### Task item
For each line in the data below that holds "replaced", return a copy.

___ Provided records ___

WC gives Ga2CO in No. 156 (remark: doubtful: it includes the strain energy of another functional's geometry) an energy of formation of -0.43 eV per atom.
- gas-phase reaction Ge(OiPr)2 → Ge(OiPr) + OiPr: PBE0-D3(BJ) interatomic distance from germanium to the oxygen atom of the leaving ligand in the reactant 1.793 Å, Wiberg-Mayer bond order to the leaving group (total) 0.90, relaxed force constant of the dissociating bond 332 N/m, Σq_Bader over the atoms of the leaving ligand, reactant state -0.64 e, electronic dissociation energy to unrelaxed fragments 392 kJ mol⁻¹
- the gas-phase reaction GeMe3(OSiH3) → GeMe3 + OSiH3: PBE0-D3(BJ) interatomic distance from germanium to the oxygen atom of the leaving ligand in the reactant 1.794 Å, Wiberg-Mayer bond order to the leaving group (total) 0.73, relaxed force constant of the dissociating bond 333 N/m, Σq_Bader over the atoms of the leaving ligand, reactant state -0.70 e, electronic dissociation energy to unrelaxed fragments 470 kJ mol⁻¹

{"formula": "hexagonal Tc3ReSc2(0001) surface", "sg": "P63/mmc, No. 194", "xc": "r2SCAN", "surface energy γ [J/m^2]": 2.53}
{"formula": "orthorhombic Hf3N4(130) surface", "sg": "Cmcm, No. 63", "xc": "r2SCAN", "surface energy γ [J/m^2]": 1.80}
{"formula": "monoclinic Ti3Al2MgO10(101) surface", "sg": "Cm, No. 8", "xc": "r2SCAN", "surface energy γ [J/m^2]": 1.04}
{"formula": "Cu3Al", "sg": "Pmmn", "case": "(001) surface", "xc": "r2SCAN", "surface energy γ [J/m^2]": 1.45}
{"formula": "tetragonal LiZnGeTaN4(110) surface", "sg": "I-4, No. 82", "xc": "r2SCAN", "surface energy γ [J/m^2]": 1.58}
{"formula": "cubic Fr2Mg2S3O12(100) surface", "sg": "P213, No. 198", "xc": "r2SCAN", "surface energy γ [J/m^2]": 0.52}
{"formula": "rhombohedral ScKS2(10-17) surface", "sg": "R-3m, No. 166", "xc": "r²SCAN+rVV10", "surface energy γ [J/m^2]": 0.60}
{"formula": "cubic Co8La3(310) surface", "sg": "Im-3m, No. 229", "xc": "r2SCAN", "surface energy γ [J/m^2]": 1.10}
{"formula": "rhombohedral Sn3Co4Ge3Te6(31-42) surface", "sg": "R-3, No. 148", "case": "spin polarization neglected", "xc": "r2SCAN", "surface energy γ [J/m^2]": 0.84}
{"formula": "orthorhombic MoTi2C3(130) surface", "sg": "Immm, No. 71", "xc": "r2SCAN", "surface energy γ [J/m^2]": 1.53}
{"formula": "AcHgIn", "sg": "P63mc", "case": "(0001) surface", "xc": "r²SCAN+rVV10", "surface energy γ [J/m^2]": 1.12}
{"formula": "ScTiPd6", "sg": "Fm-3m", "case": "(111) surface", "xc": "r2SCAN", "surface energy γ [J/m^2]": 1.80}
DFT results

According to DFT-r2SCAN, LiSi2N3 (Cmc21, no. 36) has a volume of 9.7 Å³/atom.
At the r²SCAN+rVV10 level, RbCrTe2 (R-3m, no. 166) (elements: metals) shows an energy of the cheapest swap of two unlike atoms of 2.77 eV.
According to LAK, Ba24Ca24Mg23Si3P46 (Cm, no. 8) has a volume of 26.9 Å³/atom.
At the DFT-r2SCAN level, Cs2La4IrSi11 (P-6m2, no. 187) shows a bulk modulus of 61 GPa.
At the r²SCAN+rVV10 level, HgIn4As4Se (R3m) shows a density of 6.08 g/cm³, an energy above competing phases of 10 meV/atom and a cohesive energy of 2.96 eV/atom.
According to DFT-r2SCAN, Mg9In2N8 (C2, no. 5) has a net magnetic moment of 0.00 μB/atom.
According to DFT-r2SCAN, Y2PdGa(111) surface (P21/m, no. 11) has a work function of 3.46 eV.
At the DFT-r2SCAN level, PdTeO4(111) surface (Cmmm, no. 65) shows a work function of 6.23 eV.
According to r²SCAN+U, scaled to measurement, Mg27Te16Se7S4 (F-43m, no. 216) has an energy of Mn²⁺'s emission from r2SCAN+U of 2.66 eV.
According to DFT-r2SCAN, the (131) surface of YAu3 (Cmcm) has a work function of 4.05 eV.
According to DFT-HSE06, Ag2HgSiO4 (Fmm2) has a computed least direct gap of 1.51 eV.
At the DFT-r2SCAN level, Sc8As4S3 (C2/m, no. 12) shows a formation energy of -1.69 eV/atom.
According to HSE06, as a correction to r²SCAN, CsLaTh2O6(010) surface (P21/m, no. 11) (atoms: as cut) has an ionisation energy by HSE06 of 5.07 eV and an electron affinity by HSE06 of 0.61 eV.
According to r²SCAN+rVV10, Sr2Pb4(OH)2S5 (R-3m, no. 166) has a volume of 21.8 Å³/atom.
At the B3LYP level, CaCd11Zn11BeO24 (P1) shows a formation energy of -1.49 eV/atom.
At the DFT-r2SCAN level, La3Sb2Se3 (P4/nmm) (no spin) shows a density of 6.48 g/cm³, a cohesive energy of 4.94 eV/atom and a states at Fermi level of 0.272 per eV per atom.
At the DFT (LDA) level, Zr4MoGe3(301) surface (I4/mcm, no. 140) shows a surface energy of 2.19 J/m2.
At the DFT-r2SCAN level, LiPt2Al(331) surface (Fm-3m, no. 225) shows a surface energy of 1.53 J/m2.
At the DFT-r2SCAN level, Sc4Ti2C4NBr (P-3m1) shows a density of 4.46 g/cm³, an energy above competing phases of 99 meV/atom, a cohesive energy of 6.29 eV/atom and a states at Fermi level of 0.04 per eV per atom.
According to DFT-r2SCAN, Ba4Hf3O10 (I4/mmm, no. 139) has a mean surface energy of the equilibrium shape of 0.89 J/m², a share of the equilibrium shape on its main form of face of 50 %, a flatness of the equilibrium shape of 1.88, an elongation of the equilibrium shape of 1, a sphericity of the equilibrium shape of 0.82 and a formation energy of a 5 nm particle of -3.434 eV per atom.
According to r²SCAN+rVV10, Li2RhSb (F-43m, no. 216) has a shear modulus of 37 GPa and a Young's modulus of 99 GPa.
At the r²SCAN+rVV10 level, HfW2O2Se4(0001) surface (P-3m1, no. 164) shows an ionization energy of 5.33 eV.
According to r²SCAN+rVV10, Sn(SO4)F2 (P21/c, no. 14) has a net magnetic moment of 0.00 μB/atom.
At the r²SCAN+U level, HoMnO3(100) surface (Pnma, no. 62) shows an adsorption energy of H2O on a metal or metalloid ion of -1.89 eV, an adsorption energy of CO on a metal or metalloid ion of -0.54 eV and an adsorption energy of CO on a metal or metalloid ion less that of H2O of 1.35 eV.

A Na substitutional on Zn (Na(Zn)) in ZnTe was studied in HSE06 (remark: spin-orbit coupling matters here, and is left out; may be too deep; not checked against measurements), where its (0/−) level relative to the valence band maximum equals 0.25 eV and its (0/−) level's depth below the conduction band minimum equals 2.08 eV. Measurements on ZnTe (F-43m) find a defect level above the valence band of 62.8 meV (for Na, acceptor). Interstitial C in α-Al2O3 (R-3c) (net spin 1 μB at charge +1 and 0 μB at charge 0, in a metastable form at charge +1) was studied in r2SCAN (remark: one charge is never the lowest (negative U); this method missed its lab check), where its (+/0) level relative to the valence band maximum equals 3.00 eV and its (+/0) level's depth below the conduction band minimum equals 4.16 eV. A Ta substitutional on Li (Ta(Li)) in trigonal LiNbO3 was studied in r²SCAN with HSE06 band edges + a polaron self-interaction correction (remark: spin-orbit coupling matters here, and is left out; less sure for a partly filled d or f shell; a charge may not be stable; the host's gap is unsure), where its (4+/3+) level relative to the valence band maximum equals 4.08 eV and its (4+/3+) level's depth below the conduction band minimum equals 0.95 eV. Within HSE06, W on In's site in InAl7N8 (Cm) (an ordered alloy) (remark: spin-orbit coupling matters here, and is left out; less sure for a partly filled d or f shell; the host's gap may be too narrow) is found to have a (3+/2+) level relative to the valence band maximum of 1.66 eV, a (3+/2+) level's depth below the conduction band minimum of 2.89 eV, a (2+/+) level relative to the valence band maximum of 2.31 eV, a (2+/+) level's depth below the conduction band minimum of 2.24 eV, a (+/0) level relative to the valence band maximum of 3.79 eV and a (+/0) level's depth below the conduction band minimum of 0.76 eV.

At the r2SCAN meta-GGA level, TiMoC2 (P6_3/mmc, no. 194) shows a shear modulus of 220 GPa and a Young's modulus of 535 GPa.

According to r²SCAN+rVV10, Ba2BeSiO2N2 (C2, no. 5) has a shear modulus of 39 GPa and a Young's modulus of 104 GPa.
First-principles data

Ge3Si3N8 (space group R3), neutral Si vacancy, 28-atom cell / PBEsol / calculated largest gap near E_F 1.753 eV / calculated gap between the highest occupied and lowest unoccupied levels 0.000 eV
monoclinic cadmium zinc tungsten oxide (CdZnW2O8) (space group P2), neutral missing tungsten atom (4-fold site), 24 atoms/cell / PBEsol / calculated largest gap near E_F 2.717 eV / calculated gap between the highest occupied and lowest unoccupied levels 2.717 eV
rhombohedral zinc metastannate (space group R3c), bismuth substitutional on tin, sublattice concentration 1/8 / PBE / calculated largest gap near E_F 0.800 eV / calculated gap between the highest occupied and lowest unoccupied levels 0.000 eV; vs experiment: undoped ZnSnO3 (R3c): band gap = 3.4 eV
beta-germanium nitride, neutral nitrogen self-interstitial, 42 atoms/cell / PBEsol0 / calculated largest gap near E_F 3.145 eV / calculated gap between the highest occupied and lowest unoccupied levels 3.145 eV / total magnetization of the cell 1 μ_B / maximum spin magnetic moment on a single atom 0.580 μ_B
GFN1-xTB (tight binding) gives Ti3VN4 (Cmmm) (ε_biax = -1.5% in the (001) plane) a cell volume per atom of 8 Å3/atom. r2SCAN+D3(BJ) gives C8H28F6N2O4V2 (P-1) (at 0.5 gigapascals) a cell volume per atom of 8 Å3/atom. DFT (PBEsol) predicts that NpSb (P4/mmm) has a cell volume per atom of 24 Å3/atom. As measured, NpSb (Fm-3m) has a volume of 30.58 Å³/atom (diffraction). DFT (PBEsol) predicts that P3-NaVS2 (remark: not the ground state) has a cell volume per atom of 18 Å3/atom. In experiments on it, the volume is 16.98 Å³/atom (diffraction). DFT (PBEsol) predicts that Zr3TiSb4 (P-3m1) has a cell volume per atom of 23 Å3/atom. r2SCAN meta-GGA predicts that HfVO4 (P-42_1m) has a cell volume per atom of 11 Å3/atom. GFN1-xTB (tight binding) gives InGa4As5 (Cm) a cell volume per atom of 24 Å3/atom. DFT (PBEsol) predicts that LaScAl2O6 (P-3m1) has a cell volume per atom of 12 Å3/atom. DFT (PBEsol) predicts that Zn4Cd6SeSTe8 (P1) (ε_biax = +0.5% in the (001) plane) has a cell volume per atom of 30 Å3/atom. DFT (PBEsol) gives Sc3AlO (Pm-3m) (ε_biax = +1.5% in the (111) plane) a cell volume per atom of 17 Å3/atom. PET-MAD-S 1.6 (machine-learned potential) predicts that B5P2AsSb2 (R3m) has a cell volume per atom of 15 Å3/atom. r2SCAN meta-GGA predicts that Ag4InSn2Sb (Pmm2) has a cell volume per atom of 22 Å3/atom. DFT (PBEsol) gives Cd3Zn5S4Se4 (P3m1) a cell volume per atom of 23 Å3/atom. DFT-LDA predicts that Fe5GaPb2 (I4/mmm) has a cell volume per atom of 14 Å3/atom. r2SCAN+SOC predicts that BaLa2Ir (R-3m) (ε_biax = -0.5% in the (0001) plane) has a cell volume per atom of 41 Å3/atom. DFT-LDA gives NbRu2Al3 (P4/mmm) a cell volume per atom of 14 Å3/atom. DFT (PBEsol) predicts that Mn6NiAl (Pm-3) has a cell volume per atom of 11 Å3/atom. vdW-DF-C09 gives Cd5S4Se (I4/m) (under uniaxial strain of -1% in the [001] direction) a cell volume per atom of 20 Å3/atom. PBEsol+D3(BJ) predicts that Na2SrSe2 (P-3m1) has a cell volume per atom of 26 Å3/atom. HSE06+D3 gives N (P6_3/mmc) (ε_biax = -1% in the (0001) plane) (remark: doubtful: two programs disagree under rev-vdW-DF2) a cell volume per atom of 21 Å3/atom. GFN1-xTB (tight binding) gives AuRh7 (Fm-3m) (under uniaxial strain of +2.4% in the [110] direction) a cell volume per atom of 15 Å3/atom. r2SCAN+D3(BJ) gives SnPt2SSe5 (P3m1) (+3% biaxial strain in the (0001) plane) a cell volume per atom of 22 Å3/atom. DFT (PBEsol) gives Hf8Pt (I4/mmm) a cell volume per atom of 20 Å3/atom. DFT (PBEsol) gives CoPtCu3Al3 (P4mm) a cell volume per atom of 12 Å3/atom.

Computed values

Ba3ThZr2O9 [P321] by TASK -> computed excess of the least direct gap over the band gap in TASK 0.19 eV
LiGa<sub>2</sub>BrCl<sub>6</sub> [Fdd2] by TASK -> computed excess of the least direct gap over the band gap in TASK 0.00 eV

According to DFT-PBEsol, IrMoTi2 (Fm-3m, No. 225) has a ρ of 10.84 g/cm³, a ⟨d$_{NN}$⟩ of 2.673 angstrom, a unit-cell parameter a of 6.174 angstrom and an average nearest-neighbor distance at the 8-coordinate Ir site of 2.673 angstrom.

At the PET-OMat-S (machine-learned potential) level, stannite copper cadmium tin selenide (I$\bar{4}$2m) shows a V/N of 25.3 Å^3/atom. Measurements on it find a volume of 24.26 Å³/atom (diffraction).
Computed values

- hexagonal Li2Sb (space group P-62c, #190), point defect Ge_Sb (11-fold site), 1 of 12 replaced: MACE-MPA-0 (machine-learned potential) substitution energy 1.0 eV
- orthorhombic CoNiAgCu (space group Pmm2, #25), point defect Pd_Ag, 1 of 8 replaced: DFT-PBEsol substitution energy -0.7 eV
- GaAl3B2P6 (space group C2), Si substituting for P (next to 2 Al and 2 B), 1 in 18: SevenNet-l3i5 (machine-learned potential) substitution energy 1.1 eV
- IrGe4 (space group P3121), Mg substituting for Ir, 1 in 6: PET-OMat-S (machine-learned potential) substitution energy 2.3 eV
- monoclinic Ti4NbNi3Ge4 (space group Pm, #6), point defect Au_Ni (3-fold site), 1 of 6 replaced: r2SCAN+rVV10 substitution energy 0.6 eV
- rhombohedral Zr3Pt4 (space group R-3, #148), point defect Co_Pt (site 1 of 3), 1 of 16 replaced: AM05 (remark: doubtful: it includes the strain energy of another functional's geometry) substitution energy 1.1 eV
- Ag2MnGeS4 (space group I-4), As substituting for S, 1 in 16: PET-OMat-S (machine-learned potential) substitution energy 1.3 eV
- orthorhombic ZrSnS4 (space group Pmn21, #31), point defect Mo_Sn, 1 of 4 replaced: DFT (LDA) (remark: doubtful: it includes the strain energy of another functional's geometry) substitution energy -0.8 eV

___

### Response to the task
- hexagonal Li2Sb (space group P-62c, #190), point defect Ge_Sb (11-fold site), 1 of 12 replaced: MACE-MPA-0 (machine-learned potential) substitution energy 1.0 eV
- orthorhombic CoNiAgCu (space group Pmm2, #25), point defect Pd_Ag, 1 of 8 replaced: DFT-PBEsol substitution energy -0.7 eV
- monoclinic Ti4NbNi3Ge4 (space group Pm, #6), point defect Au_Ni (3-fold site), 1 of 6 replaced: r2SCAN+rVV10 substitution energy 0.6 eV
- rhombohedral Zr3Pt4 (space group R-3, #148), point defect Co_Pt (site 1 of 3), 1 of 16 replaced: AM05 (remark: doubtful: it includes the strain energy of another functional's geometry) substitution energy 1.1 eV
- orthorhombic ZrSnS4 (space group Pmn21, #31), point defect Mo_Sn, 1 of 4 replaced: DFT (LDA) (remark: doubtful: it includes the strain energy of another functional's geometry) substitution energy -0.8 eV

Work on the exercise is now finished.